That's not what it is. We should be using the symbol for "is the same
as" (I can't reproduce it here with ascii text) instead of equals. In
other words, _a_ is just a typographical substitution for phi(v),
easier to type _a_ than phi(v). As to what _a_ is (here we go again)
_a_ is a mathematical artifact that arises from the method used to
derive the equations, nothing more, nothing less. It requires a
subsequent analysis of the problem to determine if it denotes anything
or not. As it turns out, _a_ doesn't denote anything.

>
> > However, after writing  eta=phi(v)y  and finding that phi(v) = 1, instead of realizing that this means that
>
> the value of phi(v)y, thus of eta, CHANGES as v does; >
>
> How can you say phi(v) is constant (one is a constant, right?) and
> then say it changes?
>
>  ALMOST the same way you did when you wrote, "Constant acceleration
> (one is a constant, right?) means velocity is always increasing at a
> constant rate."

that doesn't make any sense.

>  Btw, how do you think that E got from
>   "eta = a{c/sqrt(c^2-v^2)}y"  to  "eta = phi(v)y"?
> To be explicit, even if a = phi(v) allowed him to replace a with
> phi(v), how come c/sqrt(c^2-v^2) disappeared?

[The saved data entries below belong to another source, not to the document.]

crystal & space group & system & method & remark & ΔHf [eV/atom] & lab value \\
\hline
cuprite-type silver oxide & - & - & DFT (LDA) & - & -0.13 & formation enthalpy -31.05 kJ/mol (298.15 K) \\
Ta2ScLaO8 & Cm & - & r2SCAN+D3(BJ)-ATM & doubtful: it includes the strain energy of another functional's geometry & -3.43 & - \\
tungsten diselenide & - & atomically thin sheet & DFT (LDA) & doubtful: it includes the strain energy of another functional's geometry & -0.54 & - \\
IrRe3 & I4/mmm & - & SCAN & doubtful: it includes the strain energy of another functional's geometry & -0.12 & - \\
Al4LaBa & P6/mmm & - & PET-OMAD-S (machine-learned potential) & - & -0.27 & - \\
Au3Mg & P63/mmc & - & rev-vdW-DF2 & doubtful: it includes the strain energy of another functional's geometry & -0.41 & - \\
ordered ZrTaSi1.5Ge0.5 & Pm & - & PET-MAD-S 1.6 (machine-learned potential) & - & -0.40 & - \\
epsilon-dititanium nitride & - & - & SevenNet-l3i5 (machine-learned potential) & - & -1.38 & formation enthalpy -397.4 kJ/mol (handbook value quoted as experimental) \\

First-principles data

A neutral vacancy on the indium sublattice (next to 6 In and 8 Pd) in IrPd₃In₄ [P4/mmm, no. 123] (pure-element reservoirs, 32-atom supercell) was studied in HSE06 (remark: doubtful: it includes the strain energy of another functional's geometry), where its E_f equals 1.65 eV.
A neutral vacancy on the selenium sublattice in Cu₂CdSnS₃Se [Cm, no. 8] (pure-element reservoirs, 32-atom supercell) was studied in HSE06 (remark: doubtful: it includes the strain energy of another functional's geometry), where its E_f equals 1.65 eV.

formula	space group	method	volume per atom [Å3/atom]
Ga4P	P-43m	DFT-LDA	19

- amorphous InGaZnO4 (cooled at 270 K/ps), O atom (bonded to 1 In, 1 Ga and 1 Zn; to 1 In, 1 Ga and 2 Zn without the defect; 2.84 Å from the defect) at an O vacancy (charge +2; the missing O was bonded to 1 Ga and 2 Zn; nearest metals Ga at 2.0 Å, Ga at 3.0 Å, Zn at 3.0 Å, Zn at 3.0 Å and Ga at 3.1 Å): r²SCAN (remark: such values missed their lab check; a learned potential made the glass; includes a lasting rearrangement of the glass) ¹⁷O quadrupolar coupling constant C_Q 4.70 MHz, asymmetry parameter η of the electric field gradient tensor 0.61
{"compound": "hexagonal SnHgCa", "space_group": "P63mc, hexagonal", "method": "DFT (r2SCAN)", "TDDFT absorption depth at 30.4 nm [nm]": 13.8, "TDDFT absorption depth at 58.4 nm [nm]": 41.4, "TDDFT reflectance at 30.4 nm [%]": 0.94, "TDDFT reflectance at 58.4 nm [%]": 0.30}
{"compound": "orthorhombic Al3CuNi4", "space_group": "Cmmm, orthorhombic", "method": "DFT (r2SCAN)", "magnetic moment per atom [μB per atom]": 0.00}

good question. I have commented on this before but I don't mind
repeating myself.
"I ain't proud, or tired"
first of all c/sqrt(c^2-v^2) is just beta so I'll just write beta if
you don't mind. (actually nowadays it's called gamma but I'll stick to
the old terminology for this discussion).
If you look at the equations on page 45 in the dover publication and
then look at the equations at the top of page 46 you will see that
beta has been divided out of all four equations. This step has been
skipped and no explanation is given for it. That's why I say a page is
missing from the dover publication. The short answer: this is done to
make the equations compatible with the principle of relativity while
maintaining compatibility with the constancy of the speed of light. If
you want the long answer, ask me in a different thread.

>
> >< he DELETED the symbol from his equations. >
>
> W: What's the point of writing one times something, you do realize
> multiplying by one doesn't change the expression, right?
>
>  Do you realize that the only way for c/sqrt(c^2-v^2) to equal 1 is
> that v = 0?  If so, then why bother with transformation equations at
> all?

who says beta should equal one?

>
> >< Although that did leave him with the LTE, in which eta and zeta are independent of v or any change in it, neither he nor anyone since seems to have realized that the latter requires that   phi(v) = 0; i.e. that there is NO change in the value of a = phi(v) as v changes. >
>
> W: Well, zero is also a constant but phi(v) is being MULTIPLIED in
> each expression. If you multiply by zero you'll just set everything to
> zero, not what you want.
> Or is it you don't know what phi(v) = 0 means?
>
>   Thank you for taking the time to answer me.  (I knew that my wording
> was misleading, and hoped that someone would correct it.) Perhaps it
> would have been clearer if I'd written it this way:
>   Since eta and zeta are independent of v or any change in it, neither
> he nor anyone since seems to have realized that the latter requires
> that da/dv = 0; i.e. that there is NO change in the value of a as v
> changes.
>
>   The point is this:  If a = phi(v) means that a is a function of v,

it does

> and if a(v) means the same thing,

it does

> and if da/dv is another way to
> express that relation;

stop right there, it most definatly is not

> then if phi(v) = da/dv = 1, and dv = 4 or 3 or
> 6 then da = 4 or 3 or 6 also. But if there is no change in the
> relation between eta and y as v changes, as is the case in the LTE,
> then that relation is NOT a function of v!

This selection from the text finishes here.